TASK TO CARRY OUT: Take every line from the data that has the word "ideal" in it.
--*--
DFT results

## SrCa2P2 [P-3m1]
TASK results
theoretical Eg^dir: 3.109 eV

## Cs2GeCl5I [I4mm]
DD-r2SCANH results
theoretical Eg^dir: 3.606 eV

## MoO2Cl2 [Cc]
LDA results
theoretical Eg^dir: 1.929 eV

## PdO2 [P63mc], +1.5% biaxial strain in the (0001) plane
HSE06+D3(BJ) results
theoretical Eg^dir: 2.844 eV

## CsPbTlCl6 [P312], +2% biaxial strain in the (11-20) plane
HSE06 results
theoretical Eg^dir: 3.144 eV

## SrCaNCl [P-6m2]
GW (G₀W₀@r2SCAN) results
theoretical Eg^dir: 3.717 eV

## NbRhSi [F-43m]
revM06 results
theoretical Eg^dir: 3.095 eV

## ordered Al0.5Ga0.5N [P-4m2]
HSE06 results
theoretical Eg^dir: 4.077 eV

## ScCuOS [R-3m]
optB88-vdW results
theoretical Eg^dir: 1.736 eV

## Zr4S3SeTe4 [P3m1], constrained to the Sn4S3SeTe4 lattice
HSEsol+SOC results
remark: doubtful: the gap is so narrow that the bands may be crossed or inverted
theoretical Eg^dir: 0.509 eV

## TiMnCoSn [F-43m]
HSE06 results
theoretical Eg^dir: 1.359 eV

## KCuH2 [C2/m]
TASK results
theoretical Eg^dir: 2.636 eV

## Mg2Hg2ZnSe5 [R3m]
BLYP+D3 results
theoretical Eg^dir: 0.488 eV

## Sr2Hf3O8 [C2/m], at a pressure of 3 GPa
HSE06 results
theoretical Eg^dir: 6.201 eV

## 3R-GaSe, -0.8% strain applied along the [11-20] axis
HSE06+D3 results
theoretical Eg^dir: 1.983 eV
strain-induced change in total energy: 0.530 meV atom⁻¹
σ_uniaxial (tensile > 0): -0.826 GPa
experimental value: unstrained GaSe (R3m): band gap 2.0 eV

## Ba2IrH5 [I4mm]
SOGGA results
theoretical Eg^dir: 0.417 eV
First-principles data

Formula & Method & Remark & Result \\
\hline
TaSi$_{2}$/AlGaSb$_{2}$(001) & r2SCAN with HSE06 band edges & this method failed a lab check: a barrier's change between two contacts on one III–V crystal; this method failed a lab check: a barrier's change between two nitrides or other such compounds on Si or Ge & n-type SBH 0.51 eV; p-type SBH 0.34 eV \\
cubic Ge(100) covered by cubic TiW(100) [bcc (100)] & r2SCAN+rVV10 & this method failed a lab check: work of separation & ideal work of separation (W$_{sep}$) 3.40 J/m² \\
orthorhombic LaYO$_{3}$(110) covered by 6H SiC(0001)B & r2SCAN+rVV10 & - & ideal work of separation (W$_{sep}$) 2.54 J/m²; shortest film–substrate distance 1.61 Å; interface dipole potential step ΔV 3.11 eV \\
Pd(111) on YF3(001) (β-YF3 structure) & r2SCAN+rVV10 & this method failed a lab check: a work of adhesion's change between two substrates & separation work 0.72 J/m²; work of adhesion W$_{ad}$ (at most 2γ_metal) 0.72 J/m²; wetting angle 128 ° \\
monoclinic La$_{2}$Si$_{2}$O$_{7}$(001) covered by trigonal Ta$_{2}$N(0001) & r2SCAN+rVV10 & - & shortest film–substrate distance 2.05 Å; interface dipole potential step ΔV 1.97 eV \\
tetragonal CdZnTe$_{2}$(100) [zincblende (110)] deposited on cubic Si(110) & r2SCAN+rVV10 with HSE06 band edges & - & VBO (CdZnTe$_{2}$ − Si) -0.51 eV; CBO (CdZnTe$_{2}$ − Si) -0.10 eV \\
crystalline ScZr on amorphous HfO2 & r2SCAN with HSE06 band edges & a learned potential made the glass; doubtful & p-type SBH 4.499 eV \\
cubic Li$_{3}$Sb(111) covered by monoclinic Ni$_{3}$Sn$_{4}$(20$\bar{1}$) & r2SCAN+rVV10 & - & shortest film–substrate distance 2.47 Å; interface dipole potential step ΔV 1.86 eV \\
cubic VTc(100) covered by cubic Mo$_{3}$Si(100) & r2SCAN+rVV10 & - & ideal work of separation (W$_{sep}$) 4.82 J/m²; shortest film–substrate distance 2.36 Å; CPD 0.04 eV \\
Al$_{0.4375}$Ga$_{0.5625}$P$_{0.6875}$Sb$_{0.3125}$/In$_{x}$Ga$_{1-x}$As (x = 0.1875) heterostructure on GaAs(001) & HSE06+SOC & - & CBO (In$_{0.1875}$Ga$_{0.8125}$As − Al$_{0.4375}$Ga$_{0.5625}$P$_{0.6875}$Sb$_{0.3125}$) -0.403 eV; VBO (Al$_{0.4375}$Ga$_{0.5625}$P$_{0.6875}$Sb$_{0.3125}$ − In$_{0.1875}$Ga$_{0.8125}$As) -0.071 eV; calculated bandgap of Al$_{0.4375}$Ga$_{0.5625}$P$_{0.6875}$Sb$_{0.3125}$ 1.509 eV; calculated bandgap of In$_{0.1875}$Ga$_{0.8125}$As 1.035 eV \\
hexagonal TaSi$_{2}$(0001) covered by cubic ScPt$_{3}$(111) & r2SCAN+rVV10 & - & ideal work of separation (W$_{sep}$) 4.45 J/m²; shortest film–substrate distance 2.37 Å; CPD 0.73 eV \\
cubic GeTe(100) deposited on tetragonal CaHCl(001) & r2SCAN+rVV10 with HSE06 band edges & - & VBO (GeTe − CaHCl) 2.89 eV; CBO (GeTe − CaHCl) -1.75 eV \\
--*--
ANSWER AREA:
cubic Ge(100) covered by cubic TiW(100) [bcc (100)] & r2SCAN+rVV10 & this method failed a lab check: work of separation & ideal work of separation (W$_{sep}$) 3.40 J/m² \\
orthorhombic LaYO$_{3}$(110) covered by 6H SiC(0001)B & r2SCAN+rVV10 & - & ideal work of separation (W$_{sep}$) 2.54 J/m²; shortest film–substrate distance 1.61 Å; interface dipole potential step ΔV 3.11 eV \\
cubic VTc(100) covered by cubic Mo$_{3}$Si(100) & r2SCAN+rVV10 & - & ideal work of separation (W$_{sep}$) 4.82 J/m²; shortest film–substrate distance 2.36 Å; CPD 0.04 eV \\
hexagonal TaSi$_{2}$(0001) covered by cubic ScPt$_{3}$(111) & r2SCAN+rVV10 & - & ideal work of separation (W$_{sep}$) 4.45 J/m²; shortest film–substrate distance 2.37 Å; CPD 0.73 eV \\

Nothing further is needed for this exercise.